Khalil-Pasha, grand vizier, was, at the death of Amurath II., son and grandson of a vizier by right of practice and capacity, but not by right of inheritance. Amurath, however, established the hereditariness of certain high dignitaries, such as that of general of the akindjis, guides of the Sultan, the grand equerry and grand cup-bearer in the families already illustrious of Mikhal-Oghli, of Samsama and of Elvan-Beg.

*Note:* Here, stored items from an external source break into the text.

- RbAlF4 (space group P4/mbm, No. 127): G0W0@r2SCAN least direct gap by G0W0 from r2SCAN 12.58 eV, excess of the least direct gap over the band gap by G0W0 from r2SCAN 0.15 eV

monoclinic Nb$_{8}$Cu$_{2}$O$_{21}$ (space group C2/m), Cu$_{i}$ diffusion, ion charge: 1, path: the easiest; r²SCAN on a learned potential's paths; migration energy barrier: 0.18 eV
cubic Sc$_{4}$C$_{3}$ (space group I$\bar{4}$3d), Co$_{Sc}$ defect; r²SCAN with HSE06 band edges (remark: further charges may be stable); unpaired electron count at charge 0: 4; unpaired electron count at charge -1: 3; unpaired electron count at charge -2: 2
rhombohedral Pt$_{3}$Ca$_{2}$O$_{8}$ (space group R$\bar{3}$m), La$_{Ca}$ defect; r²SCAN with HSE06 band edges (remark: further charges may be stable); 0–0 transition energy for hole capture starting from charge state 0: 1.94 eV; lattice relaxation energy for hole capture by the 0 charge state: 0.91 eV; average phonon energy for hole capture in charge state 0: 44 meV; lower bound on the Huang–Rhys factor S for hole capture in charge state 0: 20.9; classical activation energy for non-radiative capture of a hole by the defect with charge 0: 0.29 eV; emission peak energy for radiative hole capture in charge state 0: 1.03 eV
tetragonal Pt$_{2}$BaS$_{3}$ (space group P4$_{1}$2$_{1}$2), (101) surface plane, outermost layer a half-occupied layer of Pt, subsurface Ba; r2SCAN; empty surface state depth below E$_{C}$: 1.10 eV; average surface stress (f$_{xx}$ + f$_{yy}$)/2 (positive in tension): 0.5 N/m
tetragonal TiBa$_{3}$O$_{5}$ (space group I4/mcm), (100) surface plane, outermost layer Ba, subsurface 2 O; r2SCAN; average surface stress (f$_{xx}$ + f$_{yy}$)/2 (positive in tension): 0.5 N/m
tetragonal ZnMgTe$_{2}$ (space group P$\bar{4}$m2), Vac$_{Mg}$ defect; r²SCAN+rVV10 with HSE06 band edges (remark: further charges may be stable); zero-phonon line for electron capture in charge state -1: 1.42 eV; reorganisation energy λ for electron capture by a centre of charge -1: 0.33 eV; mean phonon energy ħω for electron capture at q = -1: 19 meV; lower-bound Huang-Rhys factor for capture of an electron by the defect with charge -1: 17.3; classical electron capture barrier for charge state -1: 0.89 eV; E$_{em}$ (radiative e⁻ capture, initial charge -1): 1.09 eV
trigonal SrAs$_{2}$O$_{6}$ (space group P$\bar{3}$1m), As$_{i}$ defect, in the growth that favours it most; r²SCAN with HSE06 band edges; formation energy (E$_{F}$ = E$_{g}$/2): 4.01 eV
tetragonal molybdenum iron boride (space group P4/mbm), (100) surface plane, outermost layer a half-occupied layer of Fe, subsurface B; r2SCAN; average surface stress (f$_{xx}$ + f$_{yy}$)/2 (positive in tension): 2.7 N/m
rhombohedral GaSc$_{3}$O$_{6}$ (space group R$\bar{3}$), N$_{O}$ defect, site 18f at 0.03 0.21 0.4; HSE06; (+3/+2) thermodynamic transition level above the valence band edge: 1.02 eV; (+3/+2) thermodynamic transition level below the conduction band edge: 5.24 eV; (0/-1) thermodynamic transition level above the valence band edge: 2.26 eV; (0/-1) thermodynamic transition level below the conduction band edge: 4.01 eV
ZrNbC2 (space group R-3m), (10-11) surface, ending in half a plane of Zr over C; r2SCAN; γ$_{surf}$: 2.81 J/m²
hexagonal AlNiHo (space group P$\bar{6}$2m), (10$\bar{1}$0) surface plane, outermost layer Ho, subsurface Ni; r2SCAN; work function φ: 3.10 eV
PX-phase PTO, Bi$_{Pb}$ defect, in the growth that favours it most; r²SCAN with HSE06 band edges (remark: further charges may be stable); formation energy at the VBM for charge state +1: -2.20 eV; formation energy at the VBM for charge state 0: 1.14 eV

Simulation summary

1. Mg4NiAu2 in R-3m: r²SCAN R(450 nm) 65 %, R(550 nm) 59 %, R(633 nm) 68 %, R(650 nm) 70 %
2. Na3Rh3TiS8 in R-3m: r2SCAN shifted to the HSE06 gap refractive index perpendicular to the c axis at 589 nm 4.60, n (E ∥ c, λ = 589 nm) 2.81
alpha-quartz SiO2 (P3221), C on Si's site next to interstitial H, charge -1, C1 symmetry | r²SCAN | bond length C-H (at the defect) 1.091 Å | net spin moment 0 μB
First-principles data

We ran GGA-PBE on tetragonal CHfN2Zr2 (I4mm, no. 107) and found that its density of states within about 0.2 eV of the Fermi level is 0.264 states/eV per atom, its shear modulus (Hill average) is 171.2 GPa, its Young's modulus (Hill average) is 417.0 GPa, its elastic constant C11 is 470.2 GPa, its elastic constant C12 is 169.3 GPa and its elastic constant C13 is 108.1 GPa.
When the (100) surface plane of tetragonal ThCu2Si2 (thorium copper silicide) (P4/nmm, no. 129) (d_slab = 6.1 Å) is calculated with r²SCAN, the density of states within about 0.2 eV of the Fermi level is 0.615 states/eV per atom.
When a (001) slab of Ta2NbGe6 (tantalum niobium germanide) (~14 Å thick ({0001} of the parent hexagonal lattice), outermost Ta replaced by W) is calculated with rev-vdW-DF2, the density of states within about 0.2 eV of the Fermi level is 0.538 states/eV per atom.
When trigonal Ta2VC3 (tantalum vanadium carbide) (P-3m1, no. 164) is calculated with GGA-PBE, the density of states within about 0.2 eV of the Fermi level is 0.408 states/eV per atom, the shear modulus (Hill average) is 205.8 GPa, the Young's modulus (Hill average) is 505.8 GPa, the elastic constant C11 is 575.6 GPa, the elastic constant C12 is 156.8 GPa and the elastic constant C13 is 200.3 GPa.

The Turkish tongue, philosophy, history, poetry, the arts, the industries, with the exception of architecture, of which the triple-staired minaret of Adrianople is at once the play and the masterpiece, made little progress under the agitated and interrupted reign of Amurath II. A single eminent poet, Amadeddin, author of the Turkish Divan, survives through his misfortunes rather than his book or his works. Amadeddin would have the Koran to be a simple revelation of the unity and the universality of God to the human reason, through the voice of a sage or a prophet more inspired or more rational than the rest of the Arabs. He confounded in his rationalistic commentary of the Koran God and his works, and pretended that entire nature could say without blasphemy: "I am God, I emanate from God, and am absorbed into God, as a drop of water is into the ocean." This doctrine scandalized the imans and the believers. They accused him of degrading God and Mahomet, in making the latter a philosopher instead of a privileged confidant. Religions must have exceptional miracles, instead of the perpetual miracles of nature and of reason-those two real high-priests of the Divinity. The oulemas and doctors of the law, cited, judged, and flayed him alive at Broussa, without extorting from the martyr a disavowal of his faith.

BOOK TWELFTH.

I.

THE intelligence of the death of Amurath II. found his son, Mahomet II., at Magnesia, weary of his retirement, humiliated by his inactivity, impatient for the throne. "Let those who love me follow me," cried he as he leapt on horseback, without giving his court time to prepare for the departure. By means of the fleetest horses kept always saddled from distance to distance on the route from Asia to Europe, he crossed the mountains that border on the north the plain of Magnesia, and galloped night and day towards Moudania, a port of the Propontis overagainst Gallipoli.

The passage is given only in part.